A joint report by the British Geological Survey and UK-based NGO, Water Aid, released on World Water Day has positioned groundwater as a neglected defence against climate change.
The research for the report, undertaken by the British Geological Survey, found that there is enough groundwater under the African continent for most countries to survive at least five years of drought, and in some cases, more than 50 years.
These statistics, Water Aid argues, challenge the commonly held perception that Africa is running out of water. The calculation is based on an assumption that each person on the continent would utilise some 130 litres of domestic water use a day for domestic uses, i.e. for cooking and personal and household hygiene.
In addition, the authors argue, as groundwater is below the surface, it is more resilient to extreme weather than surface water resources such as lakes, rivers, streams and dams – and is largely protected from evaporation and less susceptible to pollution.

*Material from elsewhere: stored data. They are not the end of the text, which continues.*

tetragonal Zr$_{2}$TiHfO$_{8}$ [P$\bar{4}$2m], -1.5% uniaxial strain along [001] by DFT-PBE -> a-axis lattice constant 5.123 Å, lattice constant c 5.012 Å, ρ 6.775 g/cm³, ⟨d$_{NN}$⟩ 1.994 Å, distance from oxygen to the closest atom in its first coordination shell 1.868 Å, maximum first-shell bond length around oxygen 2.126 Å
tetragonal CuCeSrO$_{4}$ [I4mm], at 15 GPa by DFT-PBE -> a-axis lattice constant 3.654 Å, lattice constant c 12.63 Å, ρ 6.997 g/cm³, ⟨d$_{NN}$⟩ 2.050 Å, distance from oxygen to the closest atom in its first coordination shell 1.838 Å, maximum first-shell bond length around oxygen 2.329 Å
AlInGa2S6 [R3], +1.2% biaxial strain in the (0001) plane by DFT-PBEsol -> a-axis lattice constant 6.299 Å, lattice constant c 16.64 Å, ρ 4.125 g/cm³, ⟨d$_{NN}$⟩ 2.428 Å, distance from indium to the closest atom in its first coordination shell 2.540 Å, maximum first-shell bond length around indium 2.697 Å
rhombohedral RuTiO$_{3}$ [R3c], -3% biaxial strain in the (0001) plane by DFT-r2SCAN -> a-axis lattice constant 4.734 Å, lattice constant c 15.49 Å, ρ 6.528 g/cm³, ⟨d$_{NN}$⟩ 1.961 Å, distance from oxygen to the closest atom in its first coordination shell 1.942 Å, maximum first-shell bond length around oxygen 2.097 Å
Cs2PtCl6 [Fm-3m] by DFT-PBE -> a-axis lattice constant 10.58 Å, ρ 3.774 g/cm³, ⟨d$_{NN}$⟩ 2.664 Å; vs experiment: a = 10.19 Å (powder), density = 4.197 g/cm³
SrZrO3 [Pm-3m], at 20 GPa by DFT-PBEsol -> a-axis lattice constant 4.000 Å, ρ 5.884 g/cm³, ⟨d$_{NN}$⟩ 2.166 Å, mean Zr-site bond distance (CN = 6) 2.000 Å; vs experiment: SrZrO3 (cubic perovskite, Pm-3m) at ambient pressure: a = 4.154 Å (high-temperature phase, stable above 1360 K), density = 5.48 g/cm³ (pycnometry)
trigonal Ga$_{4}$SeS$_{3}$ [P3m1] by PBE+D3(BJ) -> a-axis lattice constant 3.633 Å, lattice constant c 15.54 Å, ρ 4.245 g/cm³, ⟨d$_{NN}$⟩ 2.375 Å, distance from sulfur to the closest atom in its first coordination shell 2.353 Å, maximum first-shell bond length around sulfur 2.355 Å
KBiZr2O6 [Pmm2], at 2.5 GPa by DFT-PBE -> a-axis lattice constant 4.117 Å, lattice parameter b 8.369 Å, lattice constant c 4.216 Å, ρ 6.019 g/cm³, ⟨d$_{NN}$⟩ 2.150 Å, distance from oxygen to the closest atom in its first coordination shell 1.985 Å
2H-WSSe [P6$_{3}$mc] by PBE+D3(BJ) -> a-axis lattice constant 3.216 Å, lattice constant c 12.44 Å, ρ 8.794 g/cm³, ⟨d$_{NN}$⟩ 2.452 Å
orthorhombic LiO$_{3}$Cl [Pnma] by DFT-PBEsol (remark: doubtful) -> a-axis lattice constant 8.020 Å, lattice parameter b 5.847 Å, lattice constant c 5.083 Å, mean Li-site bond distance (CN = 9) 2.471 Å
orthorhombic tantala [Pmmn] by DFT-PBEsol -> a-axis lattice constant 3.838 Å, lattice parameter b 12.99 Å, lattice constant c 3.869 Å, ρ 7.606 g/cm³, maximum first-shell bond length around tantalum 2.193 Å; vs experiment: Ta2O5 (rhombic): density = 8.2 g/cm³
trigonal Nb$_{3}$WS$_{7}$Se [P3m1], +0.5% biaxial strain in the (0001) plane by PBE+D3(BJ) -> a-axis lattice constant 3.292 Å, lattice constant c 24.09 Å, ρ 5.625 g/cm³, ⟨d$_{NN}$⟩ 2.463 Å, distance from sulfur to the closest atom in its first coordination shell 2.436 Å, maximum first-shell bond length around sulfur 2.465 Å
SiGe3O8 [C2], -0.8% biaxial strain in the (010) plane by DFT-PBE -> a-axis lattice constant 7.127 Å, lattice parameter b 7.203 Å, lattice constant c 7.132 Å, ρ 3.392 g/cm³, ⟨d$_{NN}$⟩ 1.708 Å, distance from silicon to the closest atom in its first coordination shell 1.633 Å
hexagonal WNbS$_{2}$Se$_{2}$ [P$\bar{6}$m2] by PBE+D3(BJ) -> a-axis lattice constant 3.273 Å, lattice constant c 12.39 Å, ρ 7.207 g/cm³, ⟨d$_{NN}$⟩ 2.500 Å, distance from sulfur to the closest atom in its first coordination shell 2.434 Å, maximum first-shell bond length around sulfur 2.434 Å
ZnO [P42/mnm] by DFT-PBEsol -> a-axis lattice constant 5.528 Å, lattice constant c 3.249 Å, ρ 5.446 g/cm³, ⟨d$_{NN}$⟩ 1.942 Å; vs experiment: ZnO (zincite, P63mc): density = 5.6 g/cm³
orthorhombic HgCd$_{2}$MgSe$_{4}$ [Pmm2] by DFT-PBE -> a-axis lattice constant 4.370 Å, lattice parameter b 8.704 Å, lattice constant c 6.159 Å, ρ 5.427 g/cm³, ⟨d$_{NN}$⟩ 2.645 Å, distance from mercury to the closest atom in its first coordination shell 2.705 Å
orthorhombic MoWV$_{2}$S$_{8}$ [Pmm2] by PBE+D3(BJ) -> a-axis lattice constant 3.143 Å, lattice parameter b 11.79 Å, lattice constant c 5.456 Å, ρ 5.240 g/cm³, ⟨d$_{NN}$⟩ 2.353 Å, distance from vanadium to the closest atom in its first coordination shell 2.338 Å
monoclinic GaGeSiO$_{6}$ [P2], +1.5% biaxial strain in the (010) plane by DFT (LDA) -> a-axis lattice constant 5.318 Å, lattice parameter b 5.796 Å, lattice constant c 5.366 Å, ρ 3.039 g/cm³, ⟨d$_{NN}$⟩ 1.666 Å, distance from silicon to the closest atom in its first coordination shell 1.604 Å
rhombohedral SnSi$_{4}$Ge$_{5}$ [R3m] by DFT-PBE -> a-axis lattice constant 4.041 Å, lattice constant c 49.74 Å, ρ 4.207 g/cm³, ⟨d$_{NN}$⟩ 2.450 Å, distance from tin to the closest atom in its first coordination shell 2.572 Å, maximum first-shell bond length around tin 2.616 Å
tetragonal ZrHfSi$_{2}$O$_{8}$ [I$\bar{4}$m2], -3% biaxial strain in the (001) plane by DFT-PBEsol -> a-axis lattice constant 6.392 Å, lattice constant c 6.105 Å, ρ 6.043 g/cm³, ⟨d$_{NN}$⟩ 1.693 Å, distance from silicon to the closest atom in its first coordination shell 1.621 Å, maximum first-shell bond length around silicon 1.622 Å
LaZn2 [P6/mmm], at 3 GPa by DFT-PBEsol -> a-axis lattice constant 4.570 Å, lattice constant c 3.384 Å, ρ 7.314 g/cm³, ⟨d$_{NN}$⟩ 2.804 Å
Sn4S3Se4Te [P3m1], -3% uniaxial strain along [0001] by r²SCAN+D3(BJ) -> a-axis lattice constant 3.803 Å, lattice constant c 24.06 Å, ρ 5.589 g/cm³, ⟨d$_{NN}$⟩ 2.673 Å, distance from sulfur to the closest atom in its first coordination shell 2.610 Å, maximum first-shell bond length around sulfur 2.615 Å
zabuyelite (lithium carbonate) by DFT-PBE -> a-axis lattice constant 8.373 Å, lattice parameter b 5.016 Å, lattice constant c 6.320 Å, ρ 2.025 g/cm³, ⟨d$_{NN}$⟩ 1.500 Å, cell angle beta (conventional cell) 114.1 degrees; vs experiment: a = 8.361, b = 4.977, c = 6.196 Å (298 K, neutron powder diffraction, on the paper's own axes), density = 2.111 g/cm³ (298 K)
tetragonal aluminium vanadate [I$\bar{4}$m2] by DFT-PBE -> a-axis lattice constant 3.697 Å, lattice constant c 9.151 Å, ρ 3.767 g/cm³, ⟨d$_{NN}$⟩ 1.882 Å, distance from vanadium to the closest atom in its first coordination shell 1.879 Å, maximum first-shell bond length around vanadium 1.882 Å
hexagonal Ni$_{8}$GdLuB$_{2}$ [P6/mmm] by PBE+U -> a-axis lattice constant 4.953 Å, lattice constant c 6.946 Å
hexagonal Ca$_{4}$RbAsO$_{3}$ [P$\bar{6}$m2], -1.6% uniaxial strain along [0001] by DFT-PBE -> a-axis lattice constant 7.441 Å, lattice constant c 4.640 Å, ρ 2.751 g/cm³, ⟨d$_{NN}$⟩ 2.396 Å, distance from oxygen to the closest atom in its first coordination shell 2.196 Å, maximum first-shell bond length around oxygen 2.244 Å
hexagonal Pt$_{4}$GeSi [P$\bar{6}$m2], at 6 GPa by DFT-PBE -> a-axis lattice constant 4.152 Å, lattice constant c 6.056 Å, ρ 16.18 g/cm³, ⟨d$_{NN}$⟩ 2.537 Å, average distance from the Pt site to its first coordination shell 2.781 Å
rhombohedral In$_{2}$AsSb [R3m] by DFT-PBEsol -> a-axis lattice constant 4.463 Å, lattice constant c 43.70 Å, ρ 5.635 g/cm³, ⟨d$_{NN}$⟩ 2.699 Å, distance from indium to the closest atom in its first coordination shell 2.633 Å, maximum first-shell bond length around indium 2.828 Å
Ta2Nb3N5 [R-3m] by DFT-PBE -> a-axis lattice constant 3.128 Å, lattice constant c 38.22 Å, ρ 10.93 g/cm³, ⟨d$_{NN}$⟩ 2.198 Å
orthorhombic NbTa$_{2}$Si$_{6}$ [C222], -1.5% biaxial strain in the (001) plane by DFT-r2SCAN -> a-axis lattice constant 4.714 Å, lattice parameter b 8.166 Å, lattice constant c 6.597 Å, ρ 8.152 g/cm³, ⟨d$_{NN}$⟩ 2.568 Å, distance from tantalum to the closest atom in its first coordination shell 2.601 Å
tetragonal ZnCdTe$_{2}$ [P$\bar{4}$m2] by DFT-PBE -> a-axis lattice constant 4.511 Å, lattice constant c 6.440 Å, ρ 5.487 g/cm³, ⟨d$_{NN}$⟩ 2.736 Å, distance from zinc to the closest atom in its first coordination shell 2.699 Å, maximum first-shell bond length around zinc 2.699 Å
trigonal Mo$_{3}$WSe$_{3}$Te$_{5}$ [P3m1] by rev-vdW-DF2 -> a-axis lattice constant 3.443 Å, lattice constant c 27.41 Å, ρ 7.945 g/cm³, ⟨d$_{NN}$⟩ 2.656 Å, distance from tellurium to the closest atom in its first coordination shell 2.715 Å, maximum first-shell bond length around tellurium 2.725 Å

Simulation summary

compound & space group & theory & remark & result \\
\hline
Dy₅Tl₃ & P6₃/mcm & r2SCAN & - & mass density 10.26 g/cm3; formation energy with respect to competing phases 14 meV/atom; density of states at the Fermi level 1.07 per eV per atom \\
Ge₂Te₂S & Fdd2 & HSE06 & - & theoretical bandgap 2.2 eV \\
ordered Cd₀.₁₂₅Zn₀.₈₇₅Se & F4̄3m & r2SCAN & no self-trapped carrier was found & hole self-trapping energy 0.00 eV \\
LiAg₇Au₈F₃₂ & I422 & PBE0 & - & theoretical bandgap 4.2 eV \\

Computed values

At the LDA level, a 2D sheet of HfZrAs2Br2 [P2/m] (1-layer-thick film) shows a work function of 5.1 eV. According to r²SCAN, rock-salt TaC (110) [Fm-3m] (7.8 Å thick layer) has a work function of 3.9 eV. When TaC (Fm-3m) is measured, the work function is 3.7 eV (in vacuum, approximate). At the WC level, AgInSe2 (100) [P4/nmm] (5.9 Å thick layer) shows a work function of 4.8 eV. According to RPBE+D3, the (11-20) surface of Na3N [P6/mmm] (8.9 Å film) has a work function of 2.2 eV.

orthorhombic CuSiPS in Pca2_1, temperature: 300, bands: hse06, carriers: holes, doping: 19 by derived from HSE06 and from r²SCAN's bands fitted to HSE06's (with spin-orbit coupling) => computed fundamental gap including spin–orbit effects 1.86 eV
Li4CaSeS2 in R-3m, temperature: 300, bands: hse06, carriers: holes, doping: 19 by derived from HSE06 and from r²SCAN's bands fitted to HSE06's (with spin-orbit coupling) => computed fundamental gap including spin–orbit effects 3.80 eV
monoclinic RbH2IBr2 in Cm, gap: HSE06, wavelength: 589, thickness: 500 by HSE06, changed by as much as spin-orbit coupling changes PBE's => computed fundamental gap including spin–orbit effects 5.27 eV
orthorhombic AuAlTe2 in Ibam, temperature: 300, carriers: electrons, doping: 19 by r²SCAN's bands with HSE06's correction to the gap (with spin-orbit coupling) => computed fundamental gap including spin–orbit effects 1.45 eV
orthorhombic Sr8TiSn3O16 in Immm by HSE06 => computed fundamental gap including spin–orbit effects 4.96 eV
Bi2S3 in P-3m1, temperature: 300, bands: hse06, carriers: electrons, doping: 19 by derived from HSE06 and from r²SCAN's bands fitted to HSE06's (with spin-orbit coupling) => computed fundamental gap including spin–orbit effects 0.76 eV; vs expt.: Bi2S3 (Pnma): band gap = 1.3 eV (298 K)
orthorhombic Na2ZnS2 in Ibam, temperature: 300, bands: hse06, carriers: holes, doping: 19 by derived from HSE06 and from r²SCAN's bands fitted to HSE06's (with spin-orbit coupling) => computed fundamental gap including spin–orbit effects 3.47 eV
tetragonal Ac2O2Te in I4/mmm, temperature: 300, bands: hse06, carriers: holes, doping: 19 by derived from HSE06 and from r²SCAN's bands fitted to HSE06's (with spin-orbit coupling) => computed fundamental gap including spin–orbit effects 2.63 eV
monoclinic GaPN2 in Cc by derived from HSE06 and from r²SCAN's bands fitted to HSE06's (with spin-orbit coupling) => computed fundamental gap including spin–orbit effects 2.97 eV
Cu2PdWSe4 in P-42m, temperature: 300, bands: hse06, carriers: electrons, doping: 19 by derived from HSE06 and from r²SCAN's bands fitted to HSE06's (with spin-orbit coupling) => computed fundamental gap including spin–orbit effects 1.36 eV
trigonal CaMg2N2 in P-3m1, temperature: 300, carriers: holes, doping: 19 by derived from HSE06 and from r²SCAN's bands with HSE06's correction to the gap (with spin-orbit coupling) => computed fundamental gap including spin–orbit effects 3.28 eV; vs expt.: band gap = 3.2 eV (trigonal P-3m1, powder, 300 K, diffuse reflectance)
RaTeI in P4bm, gap: HSE06, wavelength: 589, thickness: 500 by HSE06 (with r²SCAN's spin-orbit coupling added) => computed fundamental gap including spin–orbit effects 1.38 eV, computed difference between the minimum direct and fundamental band gaps including spin–orbit coupling 0.06 eV
rhombohedral Li2Mg2Se3 in R-3m, temperature: 300, bands: hse06, carriers: holes, doping: 19 by derived from HSE06+D3 and from r²SCAN's bands fitted to HSE06's (with spin-orbit coupling) => computed fundamental gap including spin–orbit effects 3.55 eV
MgZnTe2 in I-42d, temperature: 300, carriers: electrons, doping: 19 by r²SCAN's bands with HSE06's correction to the gap (with spin-orbit coupling) => computed fundamental gap including spin–orbit effects 2.54 eV
rhombohedral CaHgO2 in R-3m, temperature: 300, bands: hse06, carriers: holes, doping: 19 by derived from HSE06 and from r²SCAN's bands fitted to HSE06's (with spin-orbit coupling) => computed fundamental gap including spin–orbit effects 3.79 eV
Na2TiWO6 in R3 by HSE06 => computed fundamental gap including spin–orbit effects 5.29 eV, ΔE vs. competing phases 10 meV atom⁻¹
tetragonal CdZnTe2 in I-42d by derived from HSE06 and from r²SCAN's bands with HSE06's correction to the gap (with spin-orbit coupling) => computed fundamental gap including spin–orbit effects 1.63 eV
tetragonal CsRbBr6 in I422, gap: HSE06, wavelength: 589, thickness: 500 by HSE06 (with r²SCAN's spin-orbit coupling added) => computed fundamental gap including spin–orbit effects 3.06 eV, computed difference between the minimum direct and fundamental band gaps including spin–orbit coupling 0.00 eV
rhombohedral PbTeI6 in R3, gap: HSE06, wavelength: 589, thickness: 500 by HSE06, changed by as much as spin-orbit coupling changes PBE's => computed fundamental gap including spin–orbit effects 1.73 eV
orthorhombic Li2Hg2Te3 in Imm2, temperature: 300, carriers: electrons, doping: 19 by r²SCAN's bands with HSE06's correction to the gap (with spin-orbit coupling) => computed fundamental gap including spin–orbit effects 0.99 eV
tetragonal PbSn11N16 in P-4m2, temperature: 300, bands: hse06, carriers: electrons, doping: 19 by derived from HSE06 and from r²SCAN's bands fitted to HSE06's (with spin-orbit coupling) => computed fundamental gap including spin–orbit effects 1.39 eV
tetragonal LiCu2VO4 in I-42m, temperature: 900, carriers: electrons, doping: 19 by r²SCAN's bands with HSE06's correction to the gap (with spin-orbit coupling) => computed fundamental gap including spin–orbit effects 2.14 eV
orthorhombic ZnBe4S5 in Imm2, temperature: 300, bands: hse06, carriers: holes, doping: 19 by derived from HSE06 and from r²SCAN's bands fitted to HSE06's (with spin-orbit coupling) => computed fundamental gap including spin–orbit effects 3.83 eV
PbSb2O6-type CaSb2O6 in P-31m, temperature: 300, carriers: electrons, doping: 19 by r²SCAN's bands with HSE06's correction to the gap (with spin-orbit coupling) => computed fundamental gap including spin–orbit effects 4.75 eV; vs expt.: band gap = 3.6 eV (layered structure)
PtI2 in C2/m, temperature: 300, carriers: electrons, doping: 19 by derived from HSE06 and from r²SCAN's bands with HSE06's correction to the gap (with spin-orbit coupling) => computed fundamental gap including spin–orbit effects 1.44 eV
rhombohedral RbKSn2O3 in R-3m, temperature: 300, carriers: holes, doping: 19 by r²SCAN's bands with HSE06's correction to the gap (with spin-orbit coupling) => computed fundamental gap including spin–orbit effects 1.63 eV
trigonal LuAgCd2Se4 in P3m1, temperature: 300, bands: hse06, carriers: electrons, doping: 19 by derived from HSE06 and from r²SCAN's bands fitted to HSE06's (with spin-orbit coupling) => computed fundamental gap including spin–orbit effects 1.62 eV
InTiTaO6 in P21/c by derived from HSE06 and from r²SCAN's bands fitted to HSE06's (with spin-orbit coupling) => computed fundamental gap including spin–orbit effects 5.03 eV
SrH2 in P63/mmc by derived from HSE06 and from r²SCAN's bands with HSE06's correction to the gap (with spin-orbit coupling) => computed fundamental gap including spin–orbit effects 2.17 eV
rhombohedral Li4MgSeS2 in R-3m, temperature: 300, bands: hse06, carriers: holes, doping: 19 by derived from HSE06 and from r²SCAN's bands fitted to HSE06's (with spin-orbit coupling) => computed fundamental gap including spin–orbit effects 4.06 eV
Ba4Ti3SnO12 in Cm by HSE06 => computed fundamental gap including spin–orbit effects 3.87 eV
monoclinic Ca13Mg8Te7O42 in Cm by HSE06 => computed fundamental gap including spin–orbit effects 4.89 eV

First-principles data

CaScSe2(100) (space group P4/nmm), 9.9 Å film
functional: HSE06
remark: doubtful
density of electronic states g(E) within roughly 0.2 eV on either side of the Fermi level: 0.414 states/eV per atom

Li2IrSi3 (space group P63/mmc), (10-10) surface, 4.3 Å film
functional: vdW-DF2
remark: doubtful
density of electronic states g(E) within roughly 0.2 eV on either side of the Fermi level: 0.408 states/eV per atom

PBEsol predicts that Ag2CuIn (Imm2) has a bulk modulus of 112 GPa.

The position taken by Water Aid is that there is structural underinvestment in the exploitation of groundwater resources for key water services. Every African country south of the Sahara could supply 130 litres of drinking water per capita per day from groundwater without using more than 25% of the long-term average recharge, and most less than 10%.
The authors recognise that there are areas where groundwater is being overexploited. They note the vulnerability of groundwater to pollution from fertilisers and pesticides in rural areas and industrial and household pollution in urban areas. Similarly, they note the over-exploitation of groundwater for agricultural purposes in some areas of the world and acknowledge stresses on groundwater resources in the vicinity of major cities such as Addis Ababa or Nairobi.
To tap groundwater’s full potential, they argue, further study of groundwater resources is needed, and similarly, there is the need for effective legislation and good governance to protect available groundwater resources.